I have a feeling some people will be interested in your dating status. Single? Dating? Off the market?
LH: Oh, I’m single. I’m open to anything really.
Do you generally date people in your same profession? I know that can be a plus or a minus, depending on how you look at it.
Alan Cumming sings on stage with Horne and also on Horne’s new album.
LH: I have dated one person in my profession and we are still close, an amazing choreographer (Tiger Martina). We will be working together with Meow Meow and we created Vegas The Show together that is running at Planet Hollywood. Besides that, I’ve not dated inside the industry [but] there are pluses and minuses. We tour around so much. It’s nice to be with someone who understands the give and take of the performing arts.

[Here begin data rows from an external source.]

Approximate values from a learned model.

1. YAg on c-BN(001): ML-r2SCAN with HSE06 band edges (remark: this method failed a lab check) electron barrier 3.3 eV
2. NbIr on ZnO(10-10): ML-r2SCAN with HSE06 band edges (remark: this method failed a lab check) electron barrier -0.2 eV
3. Yb on Ge(001): ML-r2SCAN with HSE06 band edges (remark: this method failed a lab check) electron barrier 0.2 eV
4. Mg2Y/H-terminated diamond(110) metal-semiconductor junction: ML-r2SCAN with HSE06 band edges (remark: this method failed a lab check) electron barrier 4.7 eV
5. LaGe/InAs(001) metal-semiconductor junction: ML-r2SCAN with HSE06 band edges (remark: this method failed a lab check) electron barrier -0.7 eV
6. TaRu/3C-SiC(110) metal-semiconductor junction: ML-r2SCAN with HSE06 band edges (remark: this method failed a lab check) electron barrier 0.6 eV
7. Mg2Au/GaN(0001) metal-semiconductor junction: ML-r2SCAN with HSE06 band edges (remark: this method failed a lab check) electron barrier 1.1 eV
8. V3Sn/GaN(0001) metal-semiconductor junction: ML-r2SCAN with HSE06 band edges (remark: this method failed a lab check) electron barrier 0.5 eV
9. Tl/c-BN(001) metal-semiconductor junction: ML-r2SCAN with HSE06 band edges (remark: this method failed a lab check) electron barrier 3.0 eV
10. Sn4As3 on Cd2SeTe(001): ML-r2SCAN with HSE06 band edges (remark: this method failed a lab check) electron barrier 0.0 eV
11. Pd3P/Si(001) metal-semiconductor junction: ML-r2SCAN with HSE06 band edges (remark: this method failed a lab check) electron barrier 0.6 eV
12. NiAl/AlGaN2(000-1) metal-semiconductor junction: ML-r2SCAN with HSE06 band edges (remark: this method failed a lab check) electron barrier 1.4 eV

{"formula": "CuGaO₂(011̄2) [R3̄m]/CdP₂(100) [Pna2₁] heterojunction", "xc": "ML-r²SCAN+rVV10 with HSE06 band edges", "valence band offset ΔE_v (positive if lower in CdP₂) [eV]": -0.61}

Estimates, from a fitted model

Each compound, then its ML-estimated high-frequency dielectric constant
Pb0.74Sn0.26Te, 36.7
MoCa3N4, 5.1
InSr2PN4, 4.99
Sn0.0425Co0.8075V2Se4, 15.1
CaH1.2Cl0.8, 3.68
V6MgNa2Se2O21, 3.98
Mg2Sn0.19Ge0.81, 14.7
ZrFeH6, 8.1
Na0.99Cs0.01OH, 2.25
Pr1.9Y0.1O3, 4.22
Rh2FeS4, 15.8
ordered Sn0.5Ge0.5O2, 3.91
Cr2Te4S11, 9.6
Hf0.7Y0.3O1.9, 4.24
Eu0.95Ba0.05O, 7.6
W18O48.98Li0.02, 6.0
Cs6Te3I19Br3, 5.7
TlRbLiBr3, 3.29
Ge3O7Ti2, 5.6
YNdO3, 4.12
YKO2, 3.28
MnInGaS4, 5.4
SbN, 10.3
HoBi2O4, 5.4
AgMnH6O7, 4.16
Tb2AlFeS6, 6.7
GeC, 7.3
BaGeSe3, 5.9
I3Sc, 4.79
RhScF6, 2.55
K1.9Tl0.1CoS2, 3.82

It’s also nice to be with someone who sees the world in a different way than a performing artist sees the world and learn from that. I have had nothing but rewarding relationships, so I know that whoever lands next to me next and whoever decides to come along for the ride will be wonderful. I’ve never had anything but wonderful people.

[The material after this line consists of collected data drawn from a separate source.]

Machine-learning estimates for real and hypothetical materials.

When (Sc0.68B0.21Al0.11)2O3 glass is calculated with ML-r2SCAN with HSE06's shift (remark: a learned potential made the glass; this method failed a lab check), the estimated band gap energy by the Tauc method is 5.66 eV.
# ML estimates for real and hypothetical materials

- (11-21) SnTi2O6 surface (P321), from the bulk band edges: ML-HSE06 ionization potential (IP) 8.59 eV
- (10-1) TiB3O6 surface (C2/c), from the bulk band edges: ML-r2SCAN ionization potential (IP) 5.37 eV
- (1-12) Ge4Se3S surface (P-1), from the bulk band edges: ML-r2SCAN+rVV10 ionization potential (IP) 5.22 eV
- (10-2) BiY3Te6 surface (P2_1/m), from the bulk band edges: ML-r2SCAN+rVV10 ionization potential (IP) 5.24 eV
- NaCu3S2 (R-3m), (01-18) surface, from the bulk band edges: ML-r2SCAN+rVV10 ionization potential (IP) 4.55 eV
- (20-25) InYSeS surface (P-6m2), from the bulk band edges: ML-r2SCAN+rVV10 ionization potential (IP) 4.08 eV
- Mg6Pb2Ge (Immm), (011) surface, from the bulk band edges: ML-HSE06 ionization potential (IP) 3.62 eV
- (010) ScYGeO5 surface (Pbam), from the bulk band edges: ML-HSE06 ionization potential (IP) 8.59 eV
- (0001) Sc7PbBr12 surface (R-3), from the bulk band edges: ML-HSE06 ionization potential (IP) 4.08 eV
- (111) SnNa4KSb3 surface (P2_1/c), from the bulk band edges: ML-r2SCAN+rVV10 ionization potential (IP) 3.23 eV
- (11-1) MgSeO4 surface (P2/c), from the bulk band edges: ML-r2SCAN ionization potential (IP) 8.21 eV
- (110) NpBa6O8 surface (P4_2/nmc), from the bulk band edges: ML-r2SCAN ionization potential (IP) 2.21 eV
- (101) Si2Te3 surface (Pnma), from the bulk band edges: ML-r2SCAN+rVV10 ionization potential (IP) 4.73 eV
- Fe2F3 (C2/m), (20-1) surface, from the bulk band edges: ML-HSE06 ionization potential (IP) 5.29 eV
- (10-17) Al2ZnO4 surface (R-3), from the bulk band edges: ML-r2SCAN ionization potential (IP) 7.25 eV
- KTbTe2 (R-3m), (10-14) surface, from the bulk band edges: ML-HSE06 (remark: 4f levels left out) ionization potential (IP) 4.87 eV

Estimates, from a fitted model

Table. ML-estimated heat of formation [eV/atom].
K₃Lu₂Cs₂Ag₃S₇ = -1.4
GeMo₆O₁₃ = -2.0
CeB₂ = -0.70
Rb₂Ta₂CdF₁₄ = -3.2
RhFe₃ [Pm3̄m, no. 221] = -0.08
Rb3Bi1.77Sb0.23Br9 = -1.3
LiBrO₄ = -0.41
Be₄Fe₂TeO₁₀ = -2.2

Pt(001) in contact with antifluorite-structured Na2O(111) was studied in ML-r2SCAN+rVV10 with HSE06 band edges, where its Schottky barrier to the conduction band equals 2.6 eV.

{"compound": "amorphous Si49Zr45Al6 oxide", "method": "ML-r²SCAN+rVV10", "remark": "a learned potential made the glass", "formation energy [eV/atom]": -3.25}
{"compound": "Sb₀.₅₉S₀.₃Te₀.₁₁ glass", "method": "ML-r²SCAN+rVV10", "remark": "a learned potential made the glass", "formation energy [eV/atom]": -0.04}
{"compound": "Se₀.₈₇Sb₀.₁₃ glass", "method": "ML-r²SCAN+rVV10", "remark": "a learned potential made the glass", "formation energy [eV/atom]": 0.03}
{"compound": "glassy Y₀.₅₈Al₀.₁₉Ga₀.₁₃Zr₀.₁", "method": "ML-r2SCAN", "remark": "a learned potential made the glass", "formation energy [eV/atom]": -0.20}
{"compound": "glassy Ta₀.₈₆Zr₀.₀₇B₀.₀₇", "method": "ML-r2SCAN", "remark": "a learned potential made the glass", "formation energy [eV/atom]": 0.12}
{"compound": "Si₀.₆₆Al₀.₂₅Y₀.₀₉O₁.₈₃ glass", "method": "ML-r²SCAN+rVV10", "remark": "a learned potential made the glass", "formation energy [eV/atom]": -3.09}
{"compound": "amorphous Ta89Bi11 oxide", "method": "ML-r²SCAN+rVV10", "remark": "a learned potential made the glass", "formation energy [eV/atom]": -2.90}
{"compound": "silicon sodium oxynitride glass (Si₀.₈₉Na₀.₁₁O₁.₁₁₇N₀.₄₇₉)", "method": "ML-r²SCAN+rVV10", "remark": "a learned potential made the glass", "formation energy [eV/atom]": -2.28}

Approximate values from a learned model.

Calculations on TiN (100) (Fm-3m) on a SrF2 (111) (Fm-3m) substrate with ML-r²SCAN+rVV10 (remark: this method failed a lab check) yield a work of separation of 0.62 J/m². Calculations on VB2 (10-12) (P6/mmm) on an AgAlS2 (101) (I-42d) substrate with ML-r²SCAN+rVV10 (remark: this method failed a lab check) yield a work of separation of 2.12 J/m². Calculations on Ge2Sb2Te5 (0001) (P-3m1) on a W (111) (Im-3m) substrate with ML-r²SCAN+rVV10 (remark: this method failed a lab check) yield a work of separation of 2.41 J/m². With ML-r²SCAN+rVV10, we obtain for Ar (100) (Fm-3m) on an YZn (100) (Pm-3m) substrate (remark: this method failed a lab check) a work of separation of 0.26 J/m². With ML-r²SCAN+rVV10, we obtain for TbZn (100) (Pm-3m) on a ZnTe (110) (F-43m) substrate (remark: this method failed a lab check) a work of separation of 1.76 J/m². Calculations on Fm-3m PbTe(100) on I4/mmm Pa(110) with ML-r²SCAN+rVV10 (remark: this method failed a lab check) yield a work of separation of 1.69 J/m². With ML-r²SCAN+rVV10, we obtain for CdTe (110) (F-43m) on a Te2SO7 (010) (Pmn21) substrate (remark: this method failed a lab check) a work of separation of 0.16 J/m². Calculations on InGaAs2 (100) (P-4m2) [zincblende (110)] on a Ca2Ge (001) (Pnma) substrate with ML-r²SCAN+rVV10 (remark: this method failed a lab check) yield a work of separation of 1.34 J/m². Calculations on R-3m RbTbS2(0001) on Fd-3m Ge(110), fit 3 with ML-r²SCAN+rVV10 (remark: this method failed a lab check) yield a work of separation of 0.32 J/m². With ML-r²SCAN+rVV10, we obtain for P4/nmm LaOF(001) on Pm-3m ScRh3(111) (remark: this method failed a lab check) a work of separation of 1.75 J/m². Calculations on Ti3AlN (110) (Pm-3m) on a KMnF3 (110) (Pm-3m) substrate with ML-r²SCAN+rVV10 (remark: this method failed a lab check) yield a work of separation of 2.12 J/m². With ML-r²SCAN+rVV10, we obtain for Ho (10-10) (P63/mmc) on a BN (110) (F-43m) substrate (remark: this method failed a lab check) a work of separation of 2.16 J/m².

A fitted model's guesses for materials that may not exist

monoclinic RuBiSe (P2_1/c, No. 14), Cu at an interstitial site (Cu_i) by ML-r2SCAN with HSE06 band edges (remark: further charges may be stable) → (0/1+) defect level above the top of the valence band 0.93 eV
hexagonal RuCo4La (P-6m2, No. 187) by ML-r2SCAN meta-GGA → modulus of rigidity 39.9 GPa
rhombohedral ZnAg2Sr (R-3m, No. 166) by ML-r2SCAN meta-GGA → plasma energy 6.14 eV
orthorhombic Y13N15 (Cmmm, No. 65) by ML-HSE06 hybrid DFT → predicted electronic band gap 0.51 eV
triclinic ReBe8Zn7S16 (P1, No. 1), S monovacancy (V_S) by ML-DD-RSH-CAM (remark: further charges may be stable) → (1−/0) defect level above the top of the valence band 2.09 eV
SnNb2O6 (C2/c), Cl on O's site by ML-r2SCAN with HSE06 band edges (remark: further charges may be stable) → (0/1+) defect level above the top of the valence band 2.07 eV
monoclinic SnLi5P3 (C2/c, No. 15) by ML-r2SCAN meta-GGA → CBM effective mass 0.50 m_e
tetragonal PtCuTlZrY3 (P4/nmm, No. 129) by ML-PBEsol + SOC → electrical resistivity at 300 K 66 μΩ cm
Ba8Na4Mg14Sc3Ir3 (Pm-3m) by ML-r2SCAN+rVV10 → bulk modulus K 23.7 GPa
K0.5Ag0.5NbO3/K0.5Na0.5SbO3 on SrTiO3(001) by an ML model of a dielectric-dependent hybrid + SOC (remark: this method failed a lab check) → VBO (K0.5Ag0.5NbO3 relative to K0.5Na0.5SbO3) 1.11 eV
Al3Sc(111) in contact with tugarinovite-type MoO2(010) by ML-r2SCAN+rVV10 (remark: this method failed a lab check) → work of separation 2.55 J/m^2
monoclinic Cr4BaKS8 (Pm, No. 6) by ML-DFT (PBEsol) → electrical resistivity at 300 K 218 μΩ cm
hexagonal Rh2InAlLa2(11-21) (P-62m, No. 189) by ML-RPBE → hydrogen adsorption energy calculated with the RPBE functional -0.44 eV
NbAl3Ge4O15 (I-4m2) by ML-r2SCAN meta-GGA → modulus of rigidity 106 GPa
trigonal Cr2CaBaO8(01-12) (P-3m1, No. 164), from the bulk band edges by ML-HSE06 hybrid DFT → E_vac − E_VBM 8.42 eV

I’m also working with Courtney Act right now, too. We will be in New York March 28 to 30, just before and Courtney will be there on the 31st. We just performed at Mardi Gras in Sydney with Chaz Bono and I got to arrange “I Got You Babe” for Courtney and Chaz. So, my little gay head exploded.
I can see why!
LH: It’s everything you would have imagined and more. I worked with Courtney, we met on an Atlantis cruise where Alan and I were performing and wanted to work together on things and then Courtney ended up on RuPaul’s Drag Race this season. And now Courtney is totally kicking ass on Drag Race. So, we get to share this lovely show all about gender fluidity and being in and out of drag and falling in and out of love with people who are attracted to different sexes and different genders, different sexualities. It’s a whole kaleidoscope, which is one of Courtney’s new songs. It’s a beautiful, beautiful show and I love that I get to sing backup and that I’ve done the arrangements on it and play with Courtney. We’ll be taking it around, definitely, throughout the summer.
Do you adjust that for your show at all depending on where you’re at, even LA versus New York.

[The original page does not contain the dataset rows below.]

{"formula": "CoFeB amorphous alloy (atomic ratio Co:Fe:B = 60:31:9)", "xc": "ML-r²SCAN", "remark": "a learned potential made the glass", "density ρ [g cm⁻³]": 8.25}
{"formula": "a-Al–Ti–O–N (23.5 at.% Al, 15 at.% Ti, 54.1 at.% O and 7.4 at.% N)", "xc": "ML-r2SCAN+rVV10", "remark": "a learned potential made the glass", "density ρ [g cm⁻³]": 3.54}
{"formula": "amorphous Y84La16 oxynitride with 45% N", "xc": "ML-r2SCAN+rVV10", "remark": "a learned potential made the glass", "density ρ [g cm⁻³]": 5.19}
{"formula": "a-Si–Ge–Al–Sr–O (22 at.% Si, 5.9 at.% Ge, 4.5 at.% Al, 2.4 at.% Sr and 65.1 at.% O)", "xc": "ML-r2SCAN+rVV10", "remark": "a learned potential made the glass", "density ρ [g cm⁻³]": 2.75}
{"formula": "a-Nb–Si–W–Ti–O (21.9 at.% Nb, 2.9 at.% Si, 2.6 at.% W, 1.4 at.% Ti and 71.2 at.% O)", "xc": "ML-r2SCAN+rVV10", "remark": "a learned potential made the glass", "density ρ [g cm⁻³]": 4.01}
{"formula": "a-SiPSe (atomic ratio Si:P:Se = 6:41:53)", "xc": "ML-r2SCAN+rVV10", "remark": "a learned potential made the glass", "density ρ [g cm⁻³]": 3.49}
{"formula": "a-GeSbTeS (atomic ratio Ge:Sb:Te:S = 17:38:18:27)", "xc": "ML-r2SCAN+rVV10", "remark": "a learned potential made the glass", "density ρ [g cm⁻³]": 5.01}
{"formula": "a-Si–B–Ti–Ba–O (19.7 at.% Si, 10.8 at.% B, 3.2 at.% Ti, 2.2 at.% Ba and 64.2 at.% O)", "xc": "ML-r2SCAN+rVV10", "remark": "a learned potential made the glass", "density ρ [g cm⁻³]": 2.47}
{"formula": "NbSiSb amorphous alloy (atomic ratio Nb:Si:Sb = 77:7:16)", "xc": "ML-r2SCAN+rVV10", "remark": "a learned potential made the glass", "density ρ [g cm⁻³]": 7.90}
{"formula": "amorphous Al51Sr28Y21 oxide", "xc": "ML-r2SCAN+rVV10", "remark": "a learned potential made the glass", "density ρ [g cm⁻³]": 3.94}
{"formula": "WK amorphous alloy (atomic ratio W:K = 57:43)", "xc": "ML-r²SCAN", "remark": "a learned potential made the glass", "density ρ [g cm⁻³]": 7.45}
{"formula": "a-Te–Ge–Ta–O (23.2 at.% Te, 5.6 at.% Ge, 3.9 at.% Ta and 67.3 at.% O)", "xc": "ML-r2SCAN+rVV10", "remark": "a learned potential made the glass", "density ρ [g cm⁻³]": 5.64}
{"formula": "a-Si–Sc–Ti–O (18.4 at.% Si, 12 at.% Sc, 4.9 at.% Ti and 64.7 at.% O)", "xc": "ML-r2SCAN+rVV10", "remark": "a learned potential made the glass", "density ρ [g cm⁻³]": 2.95}
{"formula": "amorphous Fe86B10Ge4", "xc": "ML-r²SCAN", "remark": "a learned potential made the glass", "density ρ [g cm⁻³]": 7.52}
{"formula": "a-Ta–Zr–Mg–Hf–O (24 at.% Ta, 2.4 at.% Zr, 2.1 at.% Mg, 1.5 at.% Hf and 70 at.% O)", "xc": "ML-r2SCAN+rVV10", "remark": "a learned potential made the glass", "density ρ [g cm⁻³]": 7.39}
{"formula": "a-Si–Al–Y–O–N (18.9 at.% Si, 9.5 at.% Al, 9.5 at.% Y, 54.1 at.% O and 8.1 at.% N)", "xc": "ML-r2SCAN+rVV10", "remark": "a learned potential made the glass", "density ρ [g cm⁻³]": 3.41}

LH: I love the audience. I mean I think that the audience in these kinds of events are there to support sometimes and sometimes to learn and sometimes they’re just there for a good time. I think a lot of these performers that I get to work with know and I’ve learned so much working with Alan for instance who somehow slightly tailors himself from moment to moment based on the temperature of the room. I think there is a tendency for the room temperature to be one way or another in different cities but it’s always a surprise. To date, one of the best gigs ever was with Alan in a basement in Brisbane. So, I just go into each one of them and am an eternal optimist, just hoping the audience is ready to go. If not, hoping we can reach somebody in an unexpected way if that makes sense.